Warren had the chance to display his mental toughness last Saturday. It was a rough night for Warren and his fellow offensive linemen in the early going against LSU. The Tigers consistently got pressure to Bulldogs quarterback Dak Prescott and MSU was held to just 109 total offensive yards in the first half.

       
“We were thinking too much,” Warren said. “We saw a lot of bizarre stuff and as offensive linemen, when you think too much, you go away from your technique. So a lot of it had to do with thinking too much and making calls late and stuff like that. We were able as a group to go in at halftime and figure out what was going on and come out in the second half better than we did.”

       
In the third and fourth quarters, the Bulldogs picked up the pace by running an up-tempo offense that allowed MSU to dig itself out of a 21-6 hole before falling short in the end, 21-19.

       
“Basically, just go fast,” Warren said of the strategy developed at the intermission. “Just get down and snap it.

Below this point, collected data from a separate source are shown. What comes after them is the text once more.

OFR2 gives hexagonal LaPd2Ga3 in P6/mmm, #191 (on the lattice of LaCu2Ga3) a density of states within about 0.2 eV of the Fermi level of 0.439 states/eV per atom.
r2SCAN meta-GGA gives hexagonal ZnMoN2 in P63mc, #186 (+3% biaxial strain in the (10-10) plane) a calculated band gap of 0.0 eV.
HSE06 hybrid DFT gives tetragonal Au2ZnGeS4 in I-4, #82 an energy of formation of -0.3 eV per atom.
r2SCAN meta-GGA gives monoclinic ordered MgS0.6Se0.4 in Cm, #8 (-1.2% biaxial strain in the (001) plane) a lowest optical phonon at the zone centre (negative if imaginary) of 67.02 cm⁻¹, a mean electronic relative permittivity of 3.974 and a long-wavelength refractive index (mean over directions) of 1.994.
HSE06+D3(BJ) predicts that LuFClI in R3m has a mean electron mass of 0.65 electron masses.
HSEsol predicts that cubic Co3AgC in Pm-3m, #221 has a calculated band gap of 0.0 eV.
PBEsol+DMFT predicts that cubic Ni3AgN in Pm-3m, #221 (+1.5% biaxial strain in the (001) plane) has a largest lasting moment of a d shell in the paramagnet of 0.298 μB, a largest instantaneous moment of a d shell of 1.062 μB and a mass enhancement of the quasiparticles of 1.881.
SevenNet-l3i5 (machine-learned potential) predicts that Al2PSb in R3m (at 1 GPa) has a volume of 25 Å³ per atom.
HISS+SOC predicts that monoclinic Hg2CdSTe2 in Cm, #8 (on the lattice of Hg2ZnSTe2) has a calculated smallest direct gap of 0.672 eV.
PET-OMAD-S (machine-learned potential) predicts that monoclinic ordered ZrTa0.5Nb0.5O4F in P2, #3 (+1.5% biaxial strain in the (001) plane) has a volume of 13 Å³ per atom.
HSE03 gives tetragonal HfTiMnCo in P4mm, #99 (remark: without LO-TO splitting) a top optical phonon of 332 cm⁻¹.
MACE-MPA-0 (machine-learned potential) gives rhombohedral ordered Mg0.25Hg0.75S0.5Te0.5 in R3m, #160 (-1% biaxial strain in the (0001) plane) an energy relative to the unstrained cell of 1.575 meV/atom and a mean in-plane stress, positive in tension of -0.804 GPa.
SOGGA11-X predicts that BaHfS3 in R-3c has a calculated band gap of 3.6 eV.
HSE06 hybrid DFT predicts that monoclinic InGa2BPN3 in Cm, #8 has a volume of 13 Å³ per atom.
DFT (PBEsol) gives monoclinic Ca3V2O8 (tricalcium divanadate) in C2/m, #12 an energy of formation of -2.9 eV per atom. As measured, Ca3V2O8 (R3c) has a formation enthalpy of -3782.5 kJ/mol, or -3.0156 eV/atom (298 K).
DFT (PBEsol) gives rhombohedral NiSnSb in R-3m, #166 an elastic constant C33 of 102.2 GPa, an elastic constant C44 of 37.66 GPa, a Drude plasma energy (mean over directions) of 5.613 eV, a Drude plasma energy (in the basal plane) of 5.386 eV, a Drude plasma energy (along c) of 6.041 eV and a resistivity times mean free path, ρλ (mean over directions) of 11.38 10⁻¹⁶ Ω m².
HSE06 hybrid DFT predicts that triclinic AgMnInTe3 in P1, #1 (+1.5% biaxial strain in the (100) plane) has a net moment of 0.0 μB per atom.
DFT (PBEsol) gives tetragonal Mg3BN3 (magnesium boronitride) in P4/mmm, #123 a calculated smallest direct gap of 0.409 eV.
r2SCAN meta-GGA gives monoclinic Y2ScAg3O6 in C2/m, #12 a lowest optical phonon at the zone centre (negative if imaginary) of 40.02 cm⁻¹, a mean electronic relative permittivity of 4.859 and a long-wavelength refractive index (mean over directions) of 2.204.
r2SCAN meta-GGA gives HP3-silicon(IV) sulfide (+1% uniaxial strain along [100]) (remark: without LO-TO splitting) a top optical phonon of 546 cm⁻¹. Experimentally, unstrained SiS2 (bulk chain structure of edge-sharing tetrahedra, Ibam) has a highest zone-centre phonon of 630 cm⁻¹ (Raman).
B3LYP gives Li2RhO2F in P-3m1 a calculated band gap of 4.0 eV.
DFT (PBEsol) gives tetragonal Sr2Ir2AlSi in P4mm, #99 (-4.5% biaxial strain in the (001) plane) a volume of 23 Å³ per atom.
r2SCAN+rVV10+SOC gives tetragonal BaRhIrAl2 in I-4m2, #119 (on the lattice of BaRhIrSn2) a density of states within about 0.2 eV of the Fermi level of 0.313 states/eV per atom.
DFT (PBEsol) gives Zr2Co2BiSb in P-4m2 (2 + 2 superlattice) a calculated band gap of 1.0 eV.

First-principles data

* amorphous SiO₂ surface with an OH density of 4.1 nm⁻², reaction O-H* + CoCp2 → O-Co(C5H5)* + CpH (CoCp2 = bis(cyclopentadienyl)cobalt) at a full inhibitor layer of (dimethylamino)trimethylsilane (bound by SiMe3(NMe2) + H* → SiC3H9* + C2H7N; 2.8 per nm²), less one molecule per cell,, 1.45 nm² supercell, gas pressure 10 Pa: transition-state theory on rev-vdW-DF2//r2SCAN+rVV10 (remark: not checked against measurements; one patch of a glass that a learned potential made; the slab has a lower form; with estimated vibrations) log10 of the site-normalized net reaction rate in s⁻¹ at 150 °C, with competing channels neglected -12.7, log10 of the site-normalized net reaction rate in s⁻¹ at 250 °C, with competing channels neglected -10.6, log10 of the site-normalized net reaction rate in s⁻¹ at 350 °C, with competing channels neglected -9.1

HSE06 gives MgBe2(PO4)2 [P-4] a calculated min. direct gap of 7.89 eV, a ρ of 2.70 g cm⁻³ and a decomposition energy (negative if stable) of 45 meV/atom.

HSE06 gives CsAuAs [Cmce] a calculated min. direct gap of 1.51 eV.

HSE06 gives LiLa2AsO6 [C2/m] a calculated min. direct gap of 5.61 eV.

HSE06 gives CsCuWSe4 [Pma2] a calculated min. direct gap of 2.04 eV.

HSE06 predicts that Ba2PbWO6 [P21/c] has a calculated min. direct gap of 3.01 eV.

PBE gives NaGaSi2O6 [C2/c] a calculated min. direct gap of 4.26 eV.

When MgSiAs2 (I-42d) is measured, the band gap is 1.83 eV. HSE06 predicts that chalcopyrite MgSiAs2 [I-42d] has a calculated min. direct gap of 1.82 eV, a ρ of 3.58 g cm⁻³ and a decomposition energy (negative if stable) of -14 meV/atom.

HSE06 predicts that CsGeICl2 [Cm] has a calculated min. direct gap of 2.38 eV, a ρ of 3.31 g cm⁻³ and a decomposition energy (negative if stable) of 12 meV/atom.

Experimentally, In0.5Al0.5P (zincblende random alloy, F-43m) has a smallest direct gap of 2.6 eV (film, low-temperature optical absorption). HSE06 predicts that ordered In0.5Al0.5P [Pna21] has a calculated min. direct gap of 2.54 eV.

HSE06 predicts that PbThF6 [P-62c] has a calculated min. direct gap of 6.32 eV.

r²SCANh gives BiHfO3Br [P4/nmm] a calculated min. direct gap of 4.32 eV, a ρ of 8.85 g cm⁻³ and a decomposition energy (negative if stable) of 92 meV/atom.

r²SCANh gives ordered Ba0.2Ca0.8S [C2/m] a calculated min. direct gap of 3.80 eV and a ρ of 3.03 g cm⁻³.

That was the main coaching point for the second half was to just go fast and catch LSU off guard.”

       
It was a confidence-building moment for Warren and all of his teammates on the line.

       
“Now, we do know how good we are,” Warren said. “Now, we just have to take it to the next level coming up and playing Northwestern (this Saturday). This can be a cleanup game for the offensive line. Auburn and Texas A&M the weeks after that, we just have to hit our strong points, which is going fast.”

       
It’s not that Warren has it all figured out. There are surely a few more bumps in the road ahead. Still, with plenty of big games ahead on MSU’s schedule, Warren now understands he’s ready for the good, the bad or anything else that comes his way.

        
“Guys inside (on the line) can make mistakes,” Hevesy said. “You can look and a receiver can run a wrong route and nobody is going to know. But (at tackle) you’re in the spotlight. The two biggest spotlight people are corners and offensive tackles. But that’s the role you have and the life you lead, and with criticism is going to come accolades. You’ve got to take them both in stride.”